August 18th, 2004
|06:29 pm - Weeding the Garden: The View From the Ground. . .|
Last weekend, I was weeding my garden. It's a big garden, and I don't mind the chaos inherent in the system. In fact, it takes up my entire backyard. It's huge. Most of the weeds I let relax where they are. There are dandelions in the rose bushes. There are Virginia creepers entombing the fence. There are ivy vines that constantly try to wrap a finger around my altar. There are snapdragons in the middle of the path.
But some weeds, well, they just have to go. They get too big for their pots. They start to move into flowerbeds that don't appreciate the intrusion. They choke out life where it is just beginning, because they think that they have a right to. They were, after all, there first.
Poison ivy, belladonna, and jimson weed all get pulled as soon as I see them. Mint wages a constant battle against the basil, and would be winning if I didn't keep a close eye on it.
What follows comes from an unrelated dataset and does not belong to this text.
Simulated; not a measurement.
{"formula": "Cu2ZnSnS4", "space_group": "I-4", "property": "a U for most anions' p and metals' d shells, and the gap", "method": {"name": "ACBN0, starting from the crystal as relaxed in r²SCAN", "program": "Octopus 16.4; Quantum ESPRESSO 7.5", "run_in": "PBEsol+U by ACBN0", "as_run": ["Octopus calculated a U, less its J, for each shell below, from its own orbitals and occupations by ACBN0, self-consistently in PBEsol, without spin or spin–orbit coupling and with no atom moved."], "by_quantity": ["band gap: PBEsol with ACBN0's U's"], "in_general": "ACBN0 gives most anions' p shells and most metals' filled or filling d shells a U, from their Hartree–Fock energy, self-consistently in PBEsol without spin–orbit coupling. Its orbitals aren't orthogonalised, which can change gaps by 1 eV. A magnet starts from its ground state's order, and its orbitals' states aren't searched. On 67 crystals, four magnetic, our tests missed measured gaps by 0.5 eV on average, and by up to 2.4. Octopus calculates the U's and the bands, and Quantum ESPRESSO checks the gap with the same U's. Our own scripts read the gaps from them."}, "notes": ["Octopus calculated a U, less its J, for each shell below, from its own orbitals and occupations by ACBN0, self-consistently in PBEsol, without spin or spin–orbit coupling and with no atom moved.", "The band edges were sought on the k-mesh, and at the ground state's own edges and nearest valleys."], "structure": {"cell": {"a": 5.414, "c": 10.823}, "sites": [["Cu", "2a", 0, 0, 0], ["Cu", "2c", 0, 0.5, 0.25], ["Zn", "2b", 0, 0, 0.5], ["Sn", "2d", 0, 0.5, 0.75], ["S", "8g", 0.2422, 0.2642, 0.3791]], "relaxed_in": "r²SCAN", "starting_structure": "a measured one from the Crystallography Open Database"}, "values": {"band_gap_by_ACBN0_in_eV": 0.82, "mean_U_of_the_most_electronegative_anion's_p_shell_by_ACBN0_in_eV": 2.7}, "notes_on_the_results": {"notes": ["Hubbard U: Cu1 3d 5.12, Cu2 3d 5.11, Sn 4d 17.14, Zn 3d 10.22 and S 3p 2.73 eV. No other shell gets one. A state counts towards a U by its share on that shell, so the U is smaller, often by half, where the shell's band mixes with another.", "Band gap: those U's give 0.82 eV (Quantum ESPRESSO, which checks it, gives 0.85 eV). It is direct. In plain PBEsol, on the same structure, the gap is 0.10 eV."]}, "run_times": {"this_calculation": ["Octopus, PBEsol ACBN0 self-consistent DFT+U ground state with a second run without U (8 atoms, 32 k-points, 40×32×40 real-space grid): 13 min on 16 vCPUs (AMD EPYC)."]}}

I keep my garden the way I think Eris would like it kept: destructive plants are kept out, and plants that have the most creative ways of surviving or finding sun are free to grow wherever they land (case in point, the snapdragons in the middle of the path).
But then, how do I draw the line between creative plants and destructive plants? What makes the snapdragon creative, and what makes the belladonna destructive?
Intent and potential. Plain and simple.
I love the way that belladonna looks, and jimson weed too, for that matter, but both plants destroy others. Bindweed is the same way. I don't mind it hanging out in a corner, but when it moves to center-stage, I take matters into my own hands.
The snapdragons aren't trying to take over the path: they're just looking for sun and a place to be happy. They're creative.
Poison ivy is out to conquer the world, it seems, and it destroys my enjoyment of the garden.
The two tomato plants that decided to frolic in the flowerbed instead of the garden are being creative: the flowerbed gets more water, by virtue of location. They don't cover up flowers or choke them.
The maple tree next door drops a load of seeds on my back yard every year. It's simply seeking to increase its species, but the method that it employs is destructive. I spend hours each week in the spring pulling them out, and here I am in late summer still attacking them when they appear. Maple seedlings are not intending to be harmful, but they have a real potential to be.
While weeding, though, I came to wonder: am I a weed that needs to be pulled out, or am I working in creative ways for the greater good? Is what I do destructive, or is it constructive? I get mixed signals.
Sometimes, I think people feel that my influence on various people is destructive, or that it's counter-clockwise enough to break more eggs than fences it mends. People might think that I'm doing too much, or that I'm infringing on their territory. They might think I have ambitions to take over someone else's territory. People may believe that my reasons are innocent, but that my overall effect might be disastrous.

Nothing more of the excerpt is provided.